Volkswagen’s problem is not simply that it is selling fewer cars. It is that the world for which it was built is disappearing. The old model — designing, producing and exporting cars from an expensive, unionized and highly protected industrial base in Germany — worked while China was mainly a consumer market. European technical superiority was enough to justify higher prices. Now China is a tougher market, a global competitor and a benchmark in batteries, software, production speed and lower costs.
The shock is complete. Volkswagen is one of Germany’s largest private-sector employers and operates within a power structure shaped by strong unions, works councils, regional political influence and decades of social negotiation. Closing factories in Germany is not like shutting a peripheral unit in some distant market. It means touching the core of the pact that sustained Germany’s postwar prosperity.

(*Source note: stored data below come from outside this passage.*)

Computed values

Within r²SCAN+U+rVV10, CsCoO$_{2}$ (No. 15) is found to have a net magnetic moment μ of 0.00 μB/atom.
CrTh$_{2}$ReN$_{6}$ (No. 225) was studied in r²SCAN, where its net magnetic moment μ equals 0.00 μB/atom.
Ni2P (Fm-3m) was studied in GGA-PBE, where its net magnetic moment μ equals 0.00 μB/atom.
Within GGA-PBE, Nb$_{5}$Ir$_{3}$ (No. 193) is found to have a net magnetic moment μ of 0.00 μB/atom.
silylpotassium (KSiH$_{3}$) (No. 62) was studied in r²SCAN+rVV10, where its net magnetic moment μ equals 0.00 μB/atom.
LiBi$_{2}$FeS$_{5}$ (No. 10) was studied in r²SCAN, where its net magnetic moment μ equals 0.00 μB/atom.
Pa$_{2}$VO$_{6}$ (No. 136) was studied in r²SCAN+rVV10 (remark: the magnetic order is undecided), where its net magnetic moment μ equals 0.00 μB/atom.
Within GGA-PBE, Mg$_{2}$Hf$_{8}$Re$_{3}$Rh$_{7}$ (No. 160) is found to have a net magnetic moment μ of 0.00 μB/atom.
MoNiP$_{2}$ (No. 194) was studied in GGA-PBE, where its net magnetic moment μ equals 0.00 μB/atom.
Within GGA-PBEsol, W$_{8}$Os$_{2}$C$_{7}$ (No. 166) is found to have a net magnetic moment μ of 0.00 μB/atom.
Within r²SCAN+rVV10, Th$_{3}$Pt$_{2}$Cl$_{2}$ (No. 164) is found to have a net magnetic moment μ of 0.00 μB/atom.
Within r²SCAN+U, LiV2O4 (Imma) is found to have a net magnetic moment μ of 0.43 μB/atom.
FeVO$_{3}$(OH) (No. 9) was studied in HSE, where its net magnetic moment μ equals 0.00 μB/atom.
Within GGA-PBEsol, NaBa$_{2}$RhO$_{6}$ (No. 225) is found to have a net magnetic moment μ of 0.00 μB/atom.
Within GGA-PBE, RbCd(NO$_{2}$)$_{3}$ (No. 146) is found to have a net magnetic moment μ of 0.00 μB/atom.
Within r²SCAN+rVV10, Cd$_{3}$MnTe$_{4}$ (No. 25) is found to have a net magnetic moment μ of 0.00 μB/atom.
KSi2O2F5 (C2) was studied in GGA-PBE, where its net magnetic moment μ equals 0.00 μB/atom.
disulfur dinitride (S$_{2}$N$_{2}$) (No. 14) was studied in rev-vdW-DF2, where its net magnetic moment μ equals 0.00 μB/atom.
Within r²SCAN, La$_{3}$NSe$_{3}$ (No. 62) is found to have a net magnetic moment μ of 0.00 μB/atom.
Ta$_{5}$RuB$_{4}$ (No. 83) was studied in GGA-PBE, where its net magnetic moment μ equals 0.00 μB/atom.
Within r²SCAN+rVV10, Ag$_{2}$Au$_{4}$S$_{3}$ (No. 34) is found to have a net magnetic moment μ of 0.00 μB/atom.
GdFe$_{3}$B$_{2}$ (No. 191) was studied in r²SCAN, where its net magnetic moment μ equals 0.35 μB/atom.
Li$_{2}$TaNbSe$_{4}$ (No. 187) was studied in r²SCAN+rVV10, where its net magnetic moment μ equals 0.00 μB/atom.
KInSn2 (C2221) was studied in r²SCAN, where its net magnetic moment μ equals 0.00 μB/atom.
octalithium stannate (Li$_{8}$SnO$_{6}$) (No. 148) was studied in r²SCAN, where its net magnetic moment μ equals 0.00 μB/atom.
LaPS (No. 44) was studied in GGA-PBE, where its net magnetic moment μ equals 0.00 μB/atom.
Ba$_{2}$LuAlO$_{5}$ (No. 194) was studied in HSE, where its net magnetic moment μ equals 0.00 μB/atom.
Rb$_{2}$Ac$_{3}$AsS$_{4}$ (No. 166) was studied in r²SCAN+rVV10, where its net magnetic moment μ equals 0.00 μB/atom.
Within GGA-PBE, mercury indium selenide (HgIn$_{2}$Se$_{4}$) (No. 82) is found to have a net magnetic moment μ of 0.00 μB/atom.
PbTiB2O6 (Pmn21) was studied in GGA-PBE, where its net magnetic moment μ equals 0.00 μB/atom.
LaGeO2N (P212121, #19) was studied in GGA-PBE, where its net magnetic moment μ equals 0.00 μB/atom.
Within r²SCAN, Rb$_{2}$Fe$_{2}$O$_{3}$Se (No. 155) is found to have a net magnetic moment μ of 0.00 μB/atom.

crystal; space group; case; method; density of states N(E) averaged over approximately EF ± 0.2 eV [states/eV per atom]
intermetallic NbRu3Ni2Al4(010); Amm2; film thickness 6.3 Å; HISS; 0.442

compound, symmetry, case, functional, remark, result, measured
Al4 Ni3 Pt1, P4/mmm, -, PW91, -, DOS within ~0.2 eV of EF 0.393 states/eV per atom, -
As2 Cl2 Ge1 Si1, Pmm2, -, r2SCAN+D3(BJ), -, length of lattice vector a 3.630 Å; cell length b 3.692 Å; lattice constant c 11.39 Å; density 3.497 g/cm3; mean NN distance 2.335 Å, -
Hf1 O4 Ti1, Cmmm, on the lattice of SnHfO4, GW (G0W0@PBE), -, calculated Eg (direct) 3.445 eV, -
Hf1 O6 Pb1 Sr2, Pmm2, on the lattice of Sr2HfTiO6, GGA-PBE, -, calculated E_gap 1.69 eV, -
cubic barium titanate, Pm-3m, -, rigid-ion Morse (force field), without LO-TO splitting, highest phonon wavenumber at q = 0 (without LO–TO splitting) 644 cm⁻¹, "BaTiO3 (P4mm): highest zone-centre phonon 515 cm⁻¹ (single crystal, Raman)"
CdZnSSe, P3m1, -, LDA, -, calculated E_gap 0.57 eV, "Cd0.5Zn0.5S0.5Se0.5 (wurtzite, P63mc): band gap 2.43 eV (film, 300 K, optical transmission)"
hafnium oxide, Pca21, -, GW (G0W0@PBEsol), -, calculated Eg (direct) 6.338 eV, "HfO2 (monoclinic, P21/c): smallest direct gap 5.61 eV (powder, 300 K, diffuse reflectance)"
As3 B1 Ga1 In1, P63mc, -, PBE+D3(BJ), -, formation energy per atom 0.24 eV atom⁻¹, -
Ba1 O6 Sc2 Ti1, Imm2, -, GGA-PBEsol, -, bulk modulus B0 137 GPa, -
CuMnOS, Pm, -, PET-OMat-S (machine-learned potential), doubtful, bulk modulus B0 77 GPa, -
Co1 Ni1 Si4, R-3m, at 2.5 GPa, r²SCAN, -, DOS within ~0.2 eV of EF 0.163 states/eV per atom, -
As1 Bi4 Br1 O4, C2/m, at 2 GPa, r²SCAN, -, calculated Eg (direct) 0.476 eV, -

Formula  Symmetry  Case  Theory  Remark  Gallium-69 contact hyperfine constant [MHz]  b(⁶⁹Ga) (axial hf term, A∥ = a + 2b) [MHz]
wurtzite GaN  P63mc  O on N's site next to interstitial F, charge +1, spin 1/2, about C1 symmetry, nucleus: Ga with 4 N at 1.94 Å, 1.94 Å from the atom with the most spin  PBEsol on HSE06 geometries  this charge is never the stable one; the isotropic part lacks core polarization  -71.9  -1.59
monoclinic InGaZnO4  P2/m, No. 10  Li_Zn–H_i center, Ga and Zn ordered in rows, charge +1, spin 1/2, about C1 symmetry, nucleus: Ga with 5 O at 1.85 to 2.10 Å, 1.98 Å from the atom with the most spin  r2SCAN on HSE06 geometries  the isotropic part lacks core polarization; in a test radical the isotropic part was over 25% off the all-electron value  -53.9  -1.06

Calculated properties

PtTa<sub>3</sub>S<sub>8</sub>, freestanding sheet by PET-OMAD-S (machine-learned potential) (remark: doubtful: the cell and its end members may not have kept one structure) → mixing energy relative to isostructural TaS<sub>2</sub> and PtS<sub>2</sub> sheets 80.20 meV per atom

| Compound | Space group | System | Method | Remark | Top optical phonon [cm-1] |
|---|---|---|---|---|---|
| tetragonal Mo6Mn4CoPd | I4/mmm, tetragonal | in the V6Mn4CoPd lattice | PET-OMat-S (machine-learned potential) | without LO-TO splitting | 349 |
| monoclinic LaYTa2O8 | P2, monoclinic | -2.4% isotropic strain within the (001) plane | r2SCAN meta-GGA | without LO-TO splitting | 825 |
| tetragonal Ti4PtLi | P4/mmm, tetragonal | -1.6% isotropic strain within the (110) plane | GGA-PBEsol | without LO-TO splitting | 409 |
| trigonal BaZnOSe | P3m1, trigonal | in the BaZnOTe lattice | PET-MAD-S 1.6 (machine-learned potential) | without LO-TO splitting | 504 |
| rhombohedral BeCd3SeTe3 | R3m, rhombohedral | - | GGA-PBEsol | without LO-TO splitting | 476 |
| cubic Zr3As4 | I-43d, cubic | - | PET-OMat-S (machine-learned potential) | without LO-TO splitting | 199 |
| tetragonal Nb2Co | I4/mcm, tetragonal | +3% isotropic strain within the (110) plane | PET-OMAD-S (machine-learned potential) | without LO-TO splitting | 258 |
| tetragonal Mg3Y2Mn | P4/mmm, tetragonal | - | MACE-MPA-0 (machine-learned potential) | without LO-TO splitting | 209 |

Simulation summary

When C₁₈H₁₄AuCl₂PS (space group P1̄) is calculated with hybrid DFT (HSE06), the theoretical band gap is 3.54 eV.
Compound  Symmetry  Method  Remark  Maximum zone-center phonon frequency (no LO-TO splitting) [1/cm]
ordered Mg<sub>0.8</sub>Zn<sub>0.2</sub>S  #160  DFT-PBEsol  without LO-TO splitting  410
According to r²SCAN, Ir1 Pd1 V2 (Pmmn) has a V 3d partial density of states at the Fermi level per eV per V atom of 0.90, an Ir 5d partial density of states at the Fermi level per eV per Ir atom of 0.32 and a Pd 4d partial density of states at the Fermi level per eV per Pd atom of 0.13.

Computed values

Within r2SCAN, Al₂GaFe₃ [No. 47] is found to have a d(log moment)/d(log volume) of 1.21 and a bulk modulus under hydrostatic loading of 135 GPa.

With MACE-MPA-0 (machine-learned potential), we obtain for AgGaO$_{4}$Zn$_{2}$ (P2/m) a bulk modulus of 136 GPa. With MACE-MPA-0 (machine-learned potential), we obtain for HfNb$_{3}$ (P2/m) a bulk modulus of 144 GPa. Calculations on Li$_{4}$NbO$_{8}$Zn$_{3}$ (R$\bar{3}$m) with SevenNet-l3i5 (machine-learned potential) yield a bulk modulus of 93 GPa. Calculations on In2SSe2 (P-3m1) with PET-OMat-S+D3(BJ) (machine-learned potential) yield a bulk modulus of 40 GPa. With PET-OMat-S (machine-learned potential), we obtain for Ga$_{3}$In$_{2}$Y$_{3}$ (P$\bar{6}$m2) a bulk modulus of 48 GPa. Calculations on Ag$_{2}$CoCu (P2/m) with MACE-MPA-0 (machine-learned potential) yield a bulk modulus of 116 GPa. With SevenNet-l3i5 (machine-learned potential), we obtain for AsGa$_{3}$P$_{2}$ (P3m1) a bulk modulus of 67 GPa. With PET-OMAD-S (machine-learned potential), we obtain for WZ InP a bulk modulus of 64 GPa. In the lab, InP (cubic, F-43m) shows a bulk modulus of 71 GPa.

Computed values

[HSE06@PBE] orthorhombic sodium tantalate (Pnma): computed band gap = 4.51 eV [measured: band gap 4.0 eV (perovskite, powder, diffuse reflectance)]
[DFT-PBEsol] Al3GaAs4 (P-43m), -0.75% biaxial strain in the (111) plane: volume per atom = 22.6 Å3/atom
[CHGNet 0.3.0 (machine-learned potential)] RhCo (R-3m): volume per atom = 12.7 Å3/atom
[PET-OMat-S (machine-learned potential)] Ti2GaAl (Cmmm), +1.5% uniaxial strain along [010], other dimensions held (remark: without LO-TO splitting): highest-frequency Γ mode without LO–TO splitting = 309 cm^-1
[DFT-PBE] HfSnO₄ (P-4m2): enthalpy of formation = -2.50 eV per atom
[hybrid DFT (HSE06)] chromium disilicide (Fm-3m): maximum atom-resolved spin moment = 3.365 μB
[DFT (r2SCAN)] Sr₄Al₂PN (Amm2), at the lattice parameters of Sr₄In₂PN (remark: doubtful: the average over energy may be far from the value at the Fermi level itself, and can even change the other way): density of states N(E) averaged over approximately E_F ± 0.2 eV = 0.460 states/eV per atom
[EAM (force field)] CoCuAl (P3m1) (remark: doubtful: it relaxed to a cell whose proportions differ from the given one's by over 8%): B_0 = 83 GPa
[PBE+D3(BJ)] defect chalcopyrite mercury gallium selenide, -3% (110) biaxial strain, out-of-plane dimension fixed: electron effective mass = 0.11 m_0
[DFT (LDA)] AuInSe₂ (P3m1): enthalpy of formation = -0.19 eV per atom
[DFT-PBEsol] Hf₃Si₃N₈ (R-3m): volume per atom = 10.6 Å3/atom
[DFT (r2SCAN)] ordered HgS₀.₂₅Se₀.₇₅ (P3m1) (remark: doubtful): enthalpy of formation = -0.22 eV per atom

Computed values

Ru₂InPb₃ in #69 by GAM (remark: doubtful: the cell and its end members may not have kept one structure) -> mixing energy relative to RuIn₂ and RuPb₂ in the P4/mmm structure 15.87 meV/atom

DFT results

Task: estimate the scalar-relativistic CCSD(T) result for a two-atom system of uncharged H and Ca in free space (lowest-lying state found, measured from the free-atom dissociation limit) (remark: not checked against measurements).
Answer: interatomic potential at 0.6 Å 42.95 eV, interatomic potential at 0.7 Å 27.19 eV, interatomic potential at 0.9 Å 12.09 eV, interatomic potential at 1 Å 8.156 eV, interatomic potential at 1.1 Å 5.326 eV and interatomic potential at 1.2 Å 3.224 eV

Computed values

r²SCAN+rVV10 predicts that Cs<sub>2</sub>HBr (Pmma) has a cell volume per atom of 34 A^3/atom. r²SCAN+rVV10 predicts that LuOCl (R-3m) has a cell volume per atom of 18 A^3/atom.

That is why the union response matters as much as the number of job cuts. If the plan moves forward, it will not be only a dispute between management and workers. It will be a fight over who pays the bill for Europe’s loss of competitiveness. For shareholders, excess capacity and high costs have to come out of the balance sheet. For workers, each job cut means less income, less protection, less tax revenue and more pressure on Germany’s social state.
Even if the cuts only materialize by 2030, the effects start earlier. A threatened factory changes decisions on investment, consumption and careers. An industrial city at risk loses confidence before it loses jobs. Suppliers adjust, young people rethink technical careers and local governments start facing a weaker tax base. In that sense, Volkswagen’s crisis raises an uncomfortable question: can Germany’s welfare state survive if the industry that helped finance it shrinks?
The irony is that Volkswagen still knows how to build cars. The problem is that the market has learned to build them differently. China has shortened cycles, changed the scale of production and turned batteries, software and cost into industrial weapons. Volkswagen is trying to respond by selling assets, simplifying structures, seeking partners and reducing capacity. But the question is no longer whether VW can cut costs. The question is whether old industrial Germany can still fit into the new global car market.
What About VW in Brazil?
In Brazil, the picture is less bleak than in Germany, but the local operation is not immune to the same competitive shock. Volkswagen enters 2026 with strong volumes, leadership in Brazilian retail sales, a 13.3% market share from January to May, and products well aligned with local tastes, such as the Polo, T-Cross, Tera, Nivus and Saveiro. That performance helps push back against any immediate reading of a local crisis. But the Chinese offensive has already started to reshape the Brazilian market through its most sensitive point: price. BYD, GWM, Chery and other brands do not need to overtake VW in volume in the short term to pressure its margins and the perceived value of its cars.
Brazilian unions also know this script. In previous cycles of adjustment in the auto industry, pressure from global headquarters eventually reached local factories through labor negotiations, layoffs, temporary furloughs or threats of cuts. Brazil does not appear to be Volkswagen’s global problem. But it is no longer a safe harbor either.